Friday, July 13, 2007

"Chance Favors the Prepared Mind"

"Chance favors the prepared mind," Ansel Adams was fond of saying (though the original quote comes from Louis Pasteur). I was reminded of the wisdom of this aphorism during a recent trip my family and I took to Coral Gables, Florida. Armed, as usual, with my camera-bag's worth of equipment, I had a carefully preconceived plan in place to visit some of my favorite "photo-safari" haunts. I know the area well from my many visits, and places such as Fairchild Gardens and Vizcaya were firmly at the top of my list. While they didn't disappoint (they never do), and each offers delightful compositional opportunities, through no fault of theirs - since I was the one who deliberately chose them for my photo-safari - my muse was unfortunately struggling to stay awake.

There is a feeling, roughly analogous to the common dream of running through molasses, that overcomes all photographers at some point when they've prepared too much. Everything is "right", all the equipment works, the lenses are clean, the camera bag has exactly what you need, the light is right, the location is right, beautiful vistas are all around you, and ... nothing happens. There is no magic. No spark. You lift your (strangely, much heavier-than-normal) camera to your eye, and - maybe - at some point click its shutter more to alleviate the growing boredom than because of anything that strikes your aesthetic eye as "interesting." And yet, everything, objectively speaking, is perfect. How can that possibly be?, you wonder Everything is just right. All photographers - all artists - know exactly what I'm writing about.

Now, skip ahead to the last day of my family's trip. The rain starts to fall in the morning, and is unrelenting; and with it, so I think, wash away my last hopes of savoring an "Aha!" moment at Fairchild or Vizcaya. Finally, the sky clears, it is late in the day, and my kids want to go feed the pelicans at a nearby park (Matheson Hammock Park Beach). Sulking from my trip-long funk, I want to leave my camera behind (something I almost never do). My wife (as she always does;-) reminds me that I almost never do that, and gently urges me to bring it along, which I do, reluctantly (and expect nothing more than to get some quick grabs of the kids feeding their pelicans, if even that). Which is, indeed, exactly what happens. No muse, no sparks, just that same monotonous, lifeless "clicks" as before...and then the magic happens!... just as the kids finish feeding their pelicans and everyone starts walking back toward our car.

While putting away my camera, my trip-long, nearly comatose "photographer's eye/intuition" finally awakens, and forces me to glance over my shoulder...and I am absolutely transfixed by the magnificent cacophony of lines, shadows and light playing on the rapidly darkening, and by now deserted, marina. Literally breathlessly, I reset my tripod, rifle through my bag for a 3-stop ND filter (to get at least a 15 sec exposure to blur the small waves), compose more on instinct than design, and take one shot. At which time my wife and kids are already getting antsy, and remind me that dinner is waiting and that they're all hungry. And the magic goes Poof!

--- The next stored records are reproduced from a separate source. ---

DFT results

Compound; Space group; Method; ΔEf [eV/atom]
monoclinic BaHg2BiSb; P21/m, monoclinic; PBEsol; -0.44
Compound, Symmetry, Case, Method, Result
NbMoV2O8, Pmmm, -0.8% biaxial strain in the (001) plane, GGA-PBE, cell length a 2.900 Å; cell length b 6.616 Å; c-axis lattice parameter 6.779 Å; density ρ 5.346 g/cm3; average nearest-neighbor distance ⟨d_NN⟩ 1.965 Å; shortest Nb–neighbor distance in the first coordination shell 1.978 Å
PtSSe, -, "sheet, +1.6% biaxial strain in its plane", SevenNet-0 (machine-learned potential), energy difference ΔE with respect to the unstrained lattice 2.905 meV/atom; average in-plane stress (tensile positive) 0.753 N/m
First-principles data

According to DFT-PBEsol, MnCo5Ga6 (Cmmm) has a formation energy of -0.28 eV per atom. At the HSE06+D3 level, boron monoselenide (R-3m) shows a calculated band gap of 2.84 eV. At the r2SCAN+D3(BJ) level, PtSSe (R3m) (R3m order with 12% unlike pairs) shows a formation energy of -0.46 eV per atom. According to PET-MAD-S 1.6 (machine-learned potential), MgSrO4 (C2/m) (at 12 GPa) has a volume of 10.9 Å³ per atom.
DFT results

With PET-OMAD-S (machine-learned potential), we obtain for Sc6CN2 (C2/m, monoclinic) a mean atomic volume of 16 Å^3/atom.
With r2SCAN, we obtain for a neutral Cl vacancy in a sheet of AsSeCl (36-atom cell) (remark: doubtful) an IP of 4.8 eV.
Calculations on Cr2NiB2 (Immm) with LDA yield a theoretical band-gap energy of 0.0 eV.
Calculations on pyrite-type FeTe2 (001) (Pa-3, cubic) (thickness t = 12.4 Å) with HSE06 (remark: doubtful: this k-mesh is coarse for a metal) yield an IP of 5.6 eV.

But what a moment. While my one shot - reproduced at the top of this blog entry - may not be an award winner, it is by far my best shot of the whole trip. It is also the one shot I didn't plan on taking at all; though I was prepared!

I hope I'll remember this little lesson in humility, though I recall saying those same words to myself countless times before, and such experiences still obviously take me by surprise when they happen. Although I almost always "plan" on going to certain places (that's my style), and always have at least some idea of what I'm "after" when I get there (in concept, if not detail), I also always try to be prepared for when chance decides to pay me a quick visit. Indeed, as a photographer, I live for these moments!